McKenzie Wark’s ‘Gamer Theory’ belongs to a class of cultural criticism stemming from the concept of the simulacra, through post-structuralism, the situationists and Baudrillard, a genre that is often too highly rhetorical. The book wants to be a Marxist critique of contemporary culture, but sees a need to think through something like the subject position of the game-player. This in itself is not perhaps a bad approach, the construction of a ‘gamer theory’ seems like one among a number of tasks for critical theory. The problem is the approach which smacks of a cartoon perspective, like so much of this kind of criticism. Wark’s gamer subject is conceived as having lost an understanding of the historical perspective on culture (while seeming to maintain a good grip on abstract philosophical concepts), and yet this position is built up through a series of precisely historical differentiation (from the novel, the film, previous modes of production, genres etc). In a similar, perhaps even archetypal way, we are given over to a world of surfaces of pure signs and yet Wark continues to insist on the reality of the digital that underlies game-space. At times this is a legitimate tool, at others Wark argues that something like the code (or its analogical counterparts) forces things into the mould of the digital. This double move, of denying and continuing to assert something beneath the surface is part of the vulgarization of the more stringent philosophy that justifies it.

While Wark cannot stay within the image of gamer thought it projects, there is also a cartoon vision of the singularity of that mind. Games to Wark exude into public space as if through osmosis until it is saturated while the lines of force of other media are characterized as obsolete, decrepit, non-existent. What then one might ask is the exact function of the numerous quotations Wark makes from contemporary theory? Surely they are not meant to explain arguments, and we are left with prime examples of the continued force of writing. At the same time as games become the model of reality, individual games are viewed as unnable to affect that world a rather callous assertion. Again Wark continually devalues the sign, as if its lack of origin made it meaningless. Not only meaningless but quality-less, this is surely making an already stretched concept do too much. Who really believed in the divine origin of the color blue? To take one example he states that pornography and critical theory are formally indistinguishable. While I won’t deny similarities – I have never been reading Derrida only to realize I was actually watching Ron Jeremy.

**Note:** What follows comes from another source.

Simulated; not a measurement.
{"material": "amorphous SiO₂/largely crystalline HfO₂ with an oxide layer of 75% Ta and 25% Sc", "family": "dipole layers between amorphous silica and largely crystalline hafnia", "design": {"dopant": "Sc", "codopant": "Ta", "share": 75}, "added_cations_1e14_per_cm2": {"Sc": 1.81, "Ta": 5.44}, "method": "Learned potentials made this structure. NEP89 quenched the two films, and PET-MAD relaxed them, and then, with every mass set to 25 u, melted the middle of the stack at 5000 K, held it at 3200 K for 4.5 ps, cooled it to 1400 K in 9 ps and then to 100 K, and relaxed it. r²SCAN at 500 eV (PAW, Γ point, dipole correction) then relaxed it for up to 12 steps, towards 0.12 eV/Å. Atoms tagged 0 stayed where the potentials put them, and those tagged 2 moved as one body. The undoped stacks' and crystalline oxides' values were calculated beforehand in the DFT code, with the same PAW files. A threshold shift is the vacuum step of a blank, which is the same stack with a layer of HfO₂, less this stack's.", "check_against_measurements": "This method missed its check: for six elements, differences between mean shifts were 0.32 V off, where 0.25 was allowed and predicting no change gives 0.44. That supports a large change's direction, and not its size. The other quantities are unchecked. Measured with Sc alone, in other stacks: −0.05 V for a whole film of its oxide, with fixed charge taken out (Adachi et al., ECS Transactions 11(4), 157, 2007).", "limits": "There is no silicon channel, gate metal or fixed charge, and the layer was put at the interface by hand. The potentials have no explicit long-range electrostatics. PET-MAD's energies favour large dipoles more than r²SCAN's do, so it probably exaggerates differences between layers. The slab's free faces can set its gap. The melt's height is fixed by an assumed volume for each oxide, which the added thickness mostly repeats.", "note": "This is one small glass. Its step scatters from glass to glass by 0.6 to 1.2 V, depending on the layer, so only the mean of many is a prediction. A state's shares are as the DFT code divides it among the atoms, and another division would give other shares.", "zero_of_the_shifts": "The blank only adds HfO₂ to HfO₂, which should shift nothing, yet its vacuum step lies 0.26 ± 0.05 V from that of the stack with no layer, for an unknown cause. So the zero of these shifts is unsure by about that much, and those from the blank were mostly more negative than the measured ones. This layer's mean shift is negative from the blank and positive from the stack with no layer, so the calculation doesn't show which way it moves a threshold.", "threshold_shift_of_all_cells_V": {"mean": -0.075, "standard_error": 0.071, "cells": 124, "mean_from_the_stack_with_no_layer": 0.193}, "r2SCAN": {"vacuum_step_hafnia_less_silica_eV": -2.186, "slab_gap_eV": 3.479, "highest_filled_state_shares": {"O": 0.96, "Si": 0.04, "Hf": 0.0, "Ta": 0.0, "Sc": 0.0}, "lowest_empty_state_shares": {"O": 0.39, "Si": 0.0, "Hf": 0.13, "Ta": 0.43, "Sc": 0.05}, "threshold_shift_V": 0.79, "largest_force_left_eV_per_angstrom": 0.114, "dopants": {"Sc": {"effective_coordination_number": 4.28, "oxygen_bond_angstrom": 2.044, "share_of_its_oxygens_on_Si": 0.1, "share_of_its_oxygens_on_Hf": 0.4}, "Ta": {"effective_coordination_number": 4.72, "oxygen_bond_angstrom": 1.927, "share_of_its_oxygens_on_Si": 0.21, "share_of_its_oxygens_on_Hf": 0.42}}, "Si_O_Si_bridges": 44, "oxygens_on_one_Si": 8, "O_O_bonds": 0}, "structure_from_the_learned_potentials": {"cell_angstrom": [10.5, 10.5, 29.0], "elements": "O O Si O Si O O O O O Si Si O O O O O O O Si O O Si O O O O O Si O O O O Si O Si O Si O O Si O O O Si O O O Si O Si Si Si Si Si O O O O O O O O O Si Si Si Si O Si O Si O O O Hf O O O O O O O Hf Hf O O O O O Hf Hf O O O O O O Hf Hf O O Hf O Hf O O Hf Hf O Hf Hf O O Hf O Hf O O Hf O O O O O O Hf O Hf O O Hf O O O Hf O Hf Hf O O Hf Hf O O O O O O O Ta O O O Ta Ta O O Sc O Sc O O Ta Ta O Ta O O O", "tags": "11101100100001111100010011001010101110101001101101000000001100000111111121221212111222211121221111211111122112211222122221212222112211121122211211111111111111111111111111", "positions_angstrom": [[3.714, 3.667, 14.04], [2.016, 5.178, 9.481], [2.087, 0.601, 9.286], [2.556, 7.418, 8.471], [1.042, 2.152, 11.681], [8.645, 1.587, 13.423], [2.048, 0.667, 7.644], [3.734, 3.728, 5.71], [1.603, 9.583, 9.587], [0.396, 8.59, 7.426], [4.088, 7.032, 8.121], [5.14, 9.681, 6.592], [4.251, 5.845, 7.033], [9.688, 8.099, 13.152], [5.106, 10.49, 11.728], [7.684, 3.702, 12.246], [0.342, 7.271, 9.76], [8.698, 5.9, 11.373], [7.866, 5.01, 7.321], [4.957, 4.532, 6.395], [5.914, 10.472, 7.793], [8.218, 0.002, 9.01], [1.022, 4.642, 8.284], [4.654, 8.32, 7.331], [6.165, 1.555, 9.911], [6.31, 8.92, 9.932], [7.579, 8.41, 7.622], [7.849, 2.363, 8.061], [8.775, 2.514, 12.087], [9.134, 9.117, 5.55], [10.253, 3.125, 11.98], [1.551, 3.405, 7.372], [7.214, 4.272, 9.699], [1.189, 8.236, 8.774], [7.058, 8.846, 12.449], [0.655, 5.759, 10.302], [4.673, 7.851, 11.707], [7.139, 3.821, 8.141], [3.777, 5.239, 11.826], [9.204, 5.132, 5.178], [3.644, 3.713, 12.418], [6.347, 9.361, 5.516], [3.873, 10.435, 5.918], [2.225, 3.194, 11.92], [5.773, 9.033, 11.466], [7.524, 7.031, 5.435], [6.195, 5.781, 11.58], [1.113, 1.612, 10.124], [2.306, 0.413, 6.06], [3.585, 0.964, 9.829], [7.704, 5.474, 5.773], [7.001, 9.549, 8.616], [0.225, 5.644, 5.566], [2.143, 3.384, 5.83], [7.676, 8.526, 5.997], [5.615, 3.677, 7.612], [6.231, 4.824, 5.366], [2.024, 1.841, 5.327], [4.734, 6.477, 9.502], [8.602, 1.74, 10.713], [0.423, 7.21, 5.11], [0.58, 5.734, 7.16], [1.295, 9.807, 5.395], [1.266, 4.502, 5.001], [0.193, 8.676, 5.835], [4.758, 6.325, 11.127], [7.443, 4.908, 11.155], [7.706, 1.472, 9.424], [10.264, 4.652, 9.385], [3.41, 3.79, 15.645], [4.684, 2.648, 11.724], [4.841, 1.313, 10.806], [9.209, 6.878, 22.164], [4.246, 3.005, 19.445], [7.46, 9.63, 23.937], [5.712, 8.342, 23.558], [2.407, 7.881, 18.318], [2.214, 4.358, 21.974], [4.064, 8.226, 20.324], [3.963, 1.948, 23.996], [2.314, 5.377, 18.343], [5.767, 5.532, 18.189], [5.515, 8.081, 18.141], [9.216, 3.099, 23.562], [0.461, 0.514, 22.463], [5.717, 4.35, 21.977], [0.465, 1.948, 23.991], [3.934, 0.294, 20.237], [0.33, 0.163, 20.309], [8.97, 10.12, 18.369], [9.21, 8.342, 23.556], [9.222, 9.031, 20.051], [3.957, 9.632, 23.932], [7.461, 7.19, 23.984], [2.031, 2.484, 18.354], [6.177, 1.969, 14.652], [3.966, 5.351, 20.385], [0.966, 0.974, 12.763], [7.461, 5.759, 22.458], [7.586, 1.299, 18.66], [7.478, 0.226, 20.353], [0.382, 5.472, 20.238], [5.562, 9.397, 19.832], [2.21, 10.421, 18.366], [2.395, 9.176, 19.983], [3.958, 7.192, 23.984], [3.961, 4.387, 23.93], [2.351, 4.01, 19.812], [0.488, 1.259, 18.649], [0.457, 9.633, 23.928], [3.96, 5.761, 22.458], [7.198, 7.003, 18.353], [7.615, 5.524, 20.07], [7.465, 1.946, 23.999], [3.962, 0.514, 22.47], [0.463, 4.389, 23.925], [3.956, 6.557, 17.586], [5.715, 9.6, 21.979], [2.212, 6.88, 22.16], [5.716, 3.096, 23.564], [2.214, 1.628, 22.176], [9.26, 7.547, 18.518], [5.711, 6.874, 22.168], [0.585, 8.127, 20.088], [2.209, 9.604, 21.974], [9.214, 4.353, 21.974], [2.214, 3.1, 23.56], [5.714, 1.625, 22.182], [3.754, 1.392, 18.186], [0.694, 5.85, 11.908], [9.212, 1.629, 22.178], [7.463, 0.511, 22.471], [0.506, 7.851, 16.691], [7.305, 8.223, 19.979], [10.114, 2.277, 15.439], [2.21, 8.344, 23.553], [10.28, 5.352, 14.59], [5.715, 4.379, 19.853], [0.46, 5.763, 22.452], [7.466, 4.386, 23.932], [9.205, 9.604, 21.977], [9.353, 4.027, 19.72], [0.706, 6.679, 18.583], [0.462, 7.193, 23.98], [0.478, 2.938, 20.156], [3.795, 10.48, 16.516], [9.329, 2.374, 18.329], [7.606, 1.095, 16.559], [9.125, 9.646, 15.022], [7.866, 6.579, 13.993], [7.924, 2.28, 15.114], [5.716, 0.522, 18.256], [10.079, 4.906, 17.766], [8.276, 3.977, 15.768], [7.743, 8.436, 14.162], [9.633, 6.308, 13.002], [4.049, 2.549, 16.512], [6.289, 9.33, 14.944], [0.26, 0.446, 14.485], [7.289, 3.019, 19.633], [5.654, 0.426, 15.839], [3.456, 7.806, 16.076], [3.981, 5.186, 16.189], [9.508, 8.977, 16.81], [2.341, 9.227, 16.478], [0.328, 0.025, 16.792], [10.356, 4.105, 15.971], [7.924, 7.89, 16.471], [1.73, 9.65, 14.811], [1.738, 3.856, 15.857]]}, "structure_after_r2SCAN": {"cell_angstrom": [10.5, 10.5, 29.0], "elements": "O O Si O Si O O O O O Si Si O O O O O O O Si O O Si O O O O O Si O O O O Si O Si O Si O O Si O O O Si O O O Si O Si Si Si Si Si O O O O O O O O O Si Si Si Si O Si O Si O O O Hf O O O O O O O Hf Hf O O O O O Hf Hf O O O O O O Hf Hf O O Hf O Hf O O Hf Hf O Hf Hf O O Hf O Hf O O Hf O O O O O O Hf O Hf O O Hf O O O Hf O Hf Hf O O Hf Hf O O O O O O O Ta O O O Ta Ta O O Sc O Sc O O Ta Ta O Ta O O O", "tags": "11101100100001111100010011001010101110101001101101000000001100000111111121221212111222211121221111211111122112211222122221212222112211121122211211111111111111111111111111", "positions_angstrom": [[3.76, 3.638, 13.901], [2.036, 5.194, 9.45], [2.105, 0.589, 9.266], [2.556, 7.418, 8.471], [1.123, 2.227, 11.554], [8.769, 1.569, 13.28], [2.048, 0.667, 7.644], [3.734, 3.728, 5.71], [1.599, 9.584, 9.592], [0.396, 8.59, 7.426], [4.088, 7.032, 8.121], [5.14, 9.681, 6.592], [4.251, 5.845, 7.033], [9.759, 8.149, 13.069], [5.134, 10.512, 11.748], [7.786, 3.736, 12.224], [0.333, 7.274, 9.748], [8.783, 5.909, 11.296], [7.866, 5.01, 7.321], [4.957, 4.532, 6.395], [5.914, 10.472, 7.793], [8.237, -0.02, 9.004], [1.022, 4.642, 8.284], [4.654, 8.32, 7.331], [6.209, 1.51, 9.908], [6.299, 8.933, 9.924], [7.579, 8.41, 7.622], [7.849, 2.363, 8.061], [8.867, 2.546, 11.983], [9.134, 9.117, 5.55], [10.332, 3.176, 11.904], [1.551, 3.405, 7.372], [7.216, 4.275, 9.698], [1.189, 8.236, 8.774], [7.122, 8.872, 12.389], [0.683, 5.767, 10.274], [4.717, 7.876, 11.724], [7.139, 3.821, 8.141], [3.856, 5.281, 11.777], [9.204, 5.132, 5.178], [3.7, 3.747, 12.291], [6.347, 9.361, 5.516], [3.873, 10.435, 5.918], [2.284, 3.293, 11.736], [5.8, 9.061, 11.462], [7.524, 7.031, 5.435], [6.277, 5.837, 11.56], [1.136, 1.659, 10.02], [2.306, 0.413, 6.06], [3.606, 0.926, 9.826], [7.704, 5.474, 5.773], [7.001, 9.549, 8.616], [0.225, 5.644, 5.566], [2.143, 3.384, 5.83], [7.676, 8.526, 5.997], [5.615, 3.677, 7.612], [6.231, 4.824, 5.366], [2.024, 1.841, 5.327], [4.783, 6.519, 9.49], [8.687, 1.8, 10.609], [0.423, 7.21, 5.11], [0.58, 5.734, 7.16], [1.295, 9.807, 5.395], [1.266, 4.502, 5.001], [0.193, 8.676, 5.835], [4.833, 6.372, 11.107], [7.504, 4.941, 11.124], [7.733, 1.453, 9.39], [10.284, 4.642, 9.392], [3.549, 3.828, 15.496], [4.733, 2.671, 11.631], [4.869, 1.3, 10.777], [9.419, 6.927, 21.927], [4.452, 3.067, 19.223], [7.67, 9.68, 23.7], [5.922, 8.391, 23.321], [2.628, 7.928, 18.098], [2.424, 4.407, 21.737], [4.288, 8.283, 20.089], [4.173, 1.997, 23.759], [2.51, 5.435, 18.12], [5.976, 5.584, 17.958], [5.734, 8.136, 17.905], [9.426, 3.148, 23.325], [0.671, 0.563, 22.226], [5.927, 4.399, 21.74], [0.675, 1.997, 23.754], [4.13, 0.342, 20.011], [0.508, 0.224, 20.075], [9.137, 10.186, 18.135], [9.42, 8.392, 23.319], [9.42, 9.096, 19.821], [4.167, 9.681, 23.695], [7.671, 7.239, 23.747], [2.24, 2.531, 18.171], [6.312, 2.137, 14.446], [4.172, 5.417, 20.148], [1.135, 1.05, 12.633], [7.671, 5.808, 22.221], [7.772, 1.369, 18.425], [7.691, 0.288, 20.12], [0.602, 5.531, 20.029], [5.786, 9.446, 19.59], [2.395, 10.467, 18.147], [2.613, 9.218, 19.751], [4.168, 7.241, 23.747], [4.171, 4.436, 23.692], [2.554, 4.076, 19.585], [0.687, 1.324, 18.428], [0.667, 9.682, 23.691], [4.17, 5.81, 22.221], [7.4, 7.048, 18.129], [7.808, 5.585, 19.868], [7.675, 1.995, 23.762], [4.172, 0.563, 22.233], [0.673, 4.438, 23.688], [4.161, 6.614, 17.347], [5.925, 9.65, 21.742], [2.422, 6.93, 21.923], [5.926, 3.145, 23.327], [2.424, 1.677, 21.938], [9.46, 7.621, 18.294], [5.921, 6.923, 21.93], [0.79, 8.191, 19.862], [2.419, 9.653, 21.737], [9.424, 4.402, 21.737], [2.424, 3.149, 23.323], [5.924, 1.674, 21.945], [3.942, 1.432, 17.998], [0.783, 5.87, 11.873], [9.422, 1.678, 21.941], [7.673, 0.56, 22.234], [0.715, 7.925, 16.498], [7.51, 8.276, 19.755], [10.245, 2.357, 15.222], [2.42, 8.393, 23.316], [10.448, 5.438, 14.497], [5.914, 4.437, 19.621], [0.67, 5.812, 22.215], [7.676, 4.436, 23.695], [9.415, 9.653, 21.74], [9.55, 4.086, 19.501], [0.91, 6.747, 18.376], [0.672, 7.242, 23.743], [0.67, 2.997, 19.928], [3.952, 10.557, 16.288], [9.53, 2.436, 18.099], [7.747, 1.215, 16.339], [9.25, 9.731, 14.877], [7.952, 6.596, 13.874], [8.057, 2.404, 14.913], [5.905, 0.572, 18.041], [10.243, 4.989, 17.614], [8.436, 4.07, 15.643], [7.862, 8.465, 14.081], [9.714, 6.353, 12.921], [4.239, 2.599, 16.337], [6.441, 9.438, 14.852], [0.384, 0.507, 14.31], [7.482, 3.083, 19.392], [5.784, 0.577, 15.614], [3.653, 7.856, 15.841], [4.173, 5.225, 15.976], [9.704, 9.037, 16.618], [2.534, 9.273, 16.241], [0.514, 0.094, 16.582], [10.503, 4.156, 15.827], [8.126, 7.915, 16.246], [1.872, 9.685, 14.602], [1.892, 3.9, 15.763]]}, "run_times": ["melt and quench of 2 cells with the learned potential PET-MAD, 64 runs (170 atoms): 2,195 to 5,505 s each on 4 vCPUs (AMD EPYC, Intel Xeon).", "r²SCAN relaxation, 126 runs (170 atoms): 146 to 971 s each on 16 vCPUs (AMD EPYC, Intel Xeon).", "HSE06 single point, 4 runs (170 atoms): 446 to 531 s each on 16 vCPUs (AMD EPYC)."]}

Beyond the striking problems, there are a number of conceptual difficulties that can be seen next to occasional moments of truely useful analysis. What really gets me though, and perhaps why this post might seem vitriolic is that the book seems so promising as a source of close readings. What is it about video games that stops people from treating them in all their unique density. Anyways there are a few worthwhile moments.

Problems: the assimilation of the virtual to game-space and the absence of psychoanalytic phantasy, the location of primary difference between the analog and the binary, the adoption of Caillois’ game typology and its values, the rather careless use of the link between topos as topic and topos as space, the confusion in the concept atopia, the lack of ground for the use of space and time (does the historical production of game-space and clock time destroy the other modes? do they continue in a Heideggarian mode? are they parasitic on another time and space as 1st world nations are parasitic upon 3rd world nations?) The under-developed concept of art (particularly with the use of Adorno throughout). The use of boredom, the view that it ever was the province of the young or the idle rich, attendant upon all the simplifications highlighted above.

Useful notions: the use of allegory, allegorithm, algorithm etc, and particularly the continuation of allegory as some kind of return of difference. The reading of America and history in Civ 3. To a degree, the link of genres with historical concepts of space. The hints at the end of atopia about critical theory and heidegger. The reading of Rez and its relationship between triggering, time, and death (though not its generalization to all of ‘game-space’). The somewhat slipshod analysis of Deus Ex that nonetheless provides the first convincing generalization.